Port Metro Vancouver is on its way to posting a record year for handling cargo, owing largely to increased output from North Vancouver's coal and grain terminals.
PMV released its mid-year report on Tuesday, showing six-per-cent growth over the same period last year.
"The drivers of growth for the bulk exports in particular are coal, grain and potash. Of course they're all quantities handled on the North Shore. Coal is up about nine per cent overall. Grain, five per cent and potash, 26 per cent," said Robin Silvester, PMV's president and CEO. "The two grain terminals, (Richardson
International and Cargill Canada) and Neptune Terminal must be having a good year, which is good news."
Silvester attributes the growth to continuous demand in the Chinese market and slight increases in capacity at the North Shore's terminals.

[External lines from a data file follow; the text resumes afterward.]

DFT results

Q: What does AM05 give for MgLaLuO4 (Aem2) (at 2 GPa) (remark: doubtful)?
A: The orientationally averaged effective hole mass (harmonic average) is 1.820 m_e.

Task: estimate the r2SCAN meta-GGA result for Mn2GeCl6 (C2/m, no. 12) (at the lattice parameters of Mn2GeBr6) (remark: doubtful).
Answer: orientationally averaged effective hole mass (harmonic average) 2.176 m_e

Q: What does r2SCAN+rVV10+SOC give for Pb4H8N2S2 (C2/c, no. 15)?
A: The orientationally averaged effective hole mass (harmonic average) is 0.706 m_e.

Task: estimate the r2SCAN meta-GGA result for PbMgSSe (R-3m, no. 166).
Answer: orientationally averaged effective hole mass (harmonic average) 0.287 m_e

Task: estimate the r2SCAN+D3(BJ) result for C28H12F4N4O2S2 (P-1, no. 2) (at 1 GPa) (remark: doubtful: two programs disagree under rVV10).
Answer: orientationally averaged effective hole mass (harmonic average) 1.246 m_e

Task: estimate the SCAN result for Na3Ba3As2Bi (P-62m, no. 189) (at 3 GPa).
Answer: orientationally averaged effective hole mass (harmonic average) 0.277 m_e

Task: estimate the DFT (PBEsol) result for barium zirconium titanium oxide (BaZrTi2O7) (C2, no. 5) (remark: doubtful).
Answer: orientationally averaged effective hole mass (harmonic average) 2.910 m_e

Q: What does TPSS give for B2 magnesium oxide?
A: The orientationally averaged effective hole mass (harmonic average) is 1.146 m_e.

Task: estimate the DFT-LDA result for Ga2Si2O7 (C2/m, no. 12) (uniaxial ε_[001] = -3.6%, ε⊥ = 0).
Answer: orientationally averaged effective hole mass (harmonic average) 1.462 m_e

Q: What does r2SCAN meta-GGA give for Pb5CdSeTe5 (P3m1, no. 156) (-2.4% biaxial (0001) strain at constant perpendicular cell length)?
A: The orientationally averaged effective hole mass (harmonic average) is 0.170 m_e and the mean in-plane normal stress in the tension-positive convention is -2.664 GPa.

Q: What does SCAN+rVV10 give for SrTaNO2 (Ima2)?
A: The orientationally averaged effective hole mass (harmonic average) is 0.497 m_e.

Q: What does DFT (PBEsol) give for lutetium silver sulfide (LuAgS2) (I4_1md, no. 109)?
A: The orientationally averaged effective hole mass (harmonic average) is 0.537 m_e.

Q: What does DFT (PBEsol) give for cubic potassium cadmium fluoride (at the lattice parameters of RbCdF3) (remark: doubtful)?
A: The orientationally averaged effective hole mass (harmonic average) is 1.018 m_e.

Q: What does r2SCAN meta-GGA give for rhombohedral potassium niobate (R3m, no. 160) (sheared by +1.5% between the [11-20] and [1-100] axes) (remark: doubtful)?
A: The orientationally averaged effective hole mass (harmonic average) is 1.569 m_e.

Q: What does HSE06 hybrid DFT give for potassium lead bromide (K2PbBr6) (I4/m, no. 87) (remark: doubtful)?
A: The orientationally averaged effective hole mass (harmonic average) is 1.761 m_e.

Q: What does r2SCAN meta-GGA give for Tl2TeCl4Br2 (I4/mmm)?
A: The orientationally averaged effective hole mass (harmonic average) is 1.804 m_e.

Task: estimate the TASK result for CsScH2P2O8 (P21/c) (remark: doubtful).
Answer: orientationally averaged effective hole mass (harmonic average) 3.009 m_e

Q: What does r2SCAN meta-GGA give for BaCaPCl (R3m, no. 160) (remark: doubtful)?
A: The orientationally averaged effective hole mass (harmonic average) is 1.007 m_e.

Task: estimate the mBJ result for CdTiSO6 (P-31c, no. 163).
Answer: orientationally averaged effective hole mass (harmonic average) 1.792 m_e

Q: What does rMS-RPBEl give for KNaSrCaI6 (R3, no. 146)?
A: The orientationally averaged effective hole mass (harmonic average) is 1.023 m_e.

Q: What does DFT (PBEsol) give for Li4TeO5 (I4/m, no. 87) (remark: doubtful)?
A: The orientationally averaged effective hole mass (harmonic average) is 3.432 m_e.

Q: What does TASK give for scandium(III) telluride (Sc2Te3) (R-3c, no. 167)?
A: The orientationally averaged effective hole mass (harmonic average) is 0.228 m_e.

Task: estimate the DFT-LDA result for cadmium copper iodide (CdCu2I4) (I-42m, no. 121).
Answer: orientationally averaged effective hole mass (harmonic average) 0.473 m_e

Q: What does GLLB-SC give for aluminum gallium telluride (AlGaTe2) (Cm, no. 8)?
A: The orientationally averaged effective hole mass (harmonic average) is 0.368 m_e.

"Even with talk of China slowing down a bit, it's still a big economy and it's still growing at a pretty strong rate and thus the metallurgical coal and grain and potash are all in demand," he said.
But with Neptune and Richardson already having applications to expand their operations approved by the port, and the Low Level Road project making room for more rail lines, the real growth in shipping from the North Shore is yet to come.
Richardson is in the engineering phase of a $120-million expansion of its grain silos to add 54-metre (17-storey) high silos stretching 172 metres, which will hold another 80,000 tonnes of grain. Neptune is planning to double its coal handling.
While the approval process at council and the construction impacts of the Low Level Road project have left many North Vancouver feathers ruffled, the tangible benefits beyond increased economic activity will soon be plain to see, Silvester said.
"I think once it's finished, the community will see the benefits of the project much more clearly with the Spirit Trail and bikes lanes and obviously that potentially dangerous slope being fully stabilized," Silvester said.
In the last year, the port has drawn protests from environmental activists who accused PMV of being a handmaiden to climate change for its role in expanding coal exports destined for boilers in Chinese factories. But it is unfair to put the blame on the port, Silvester said, as it has no role in deciding what commodities Canada trades with other nations.
And the port's own environmental record is stellar, Silvester added.
"We operate a carbonneutral organization. We have had a lot of accolades for the work we've done to improve the environmental performance of the supply chain and reduce environmental impact. So we are absolutely doing our part, in fact doing it much more than many individuals and organizations," Silvester said.
And when it comes to problem of rising sea levels and unpredictable weather that climate change brings, no one is without sin, he added.
"Lets face it: things like carbon emissions and climate change are down to everyone. It's everyone driving cars, going in airplanes just as much as it is the export of coal," he said.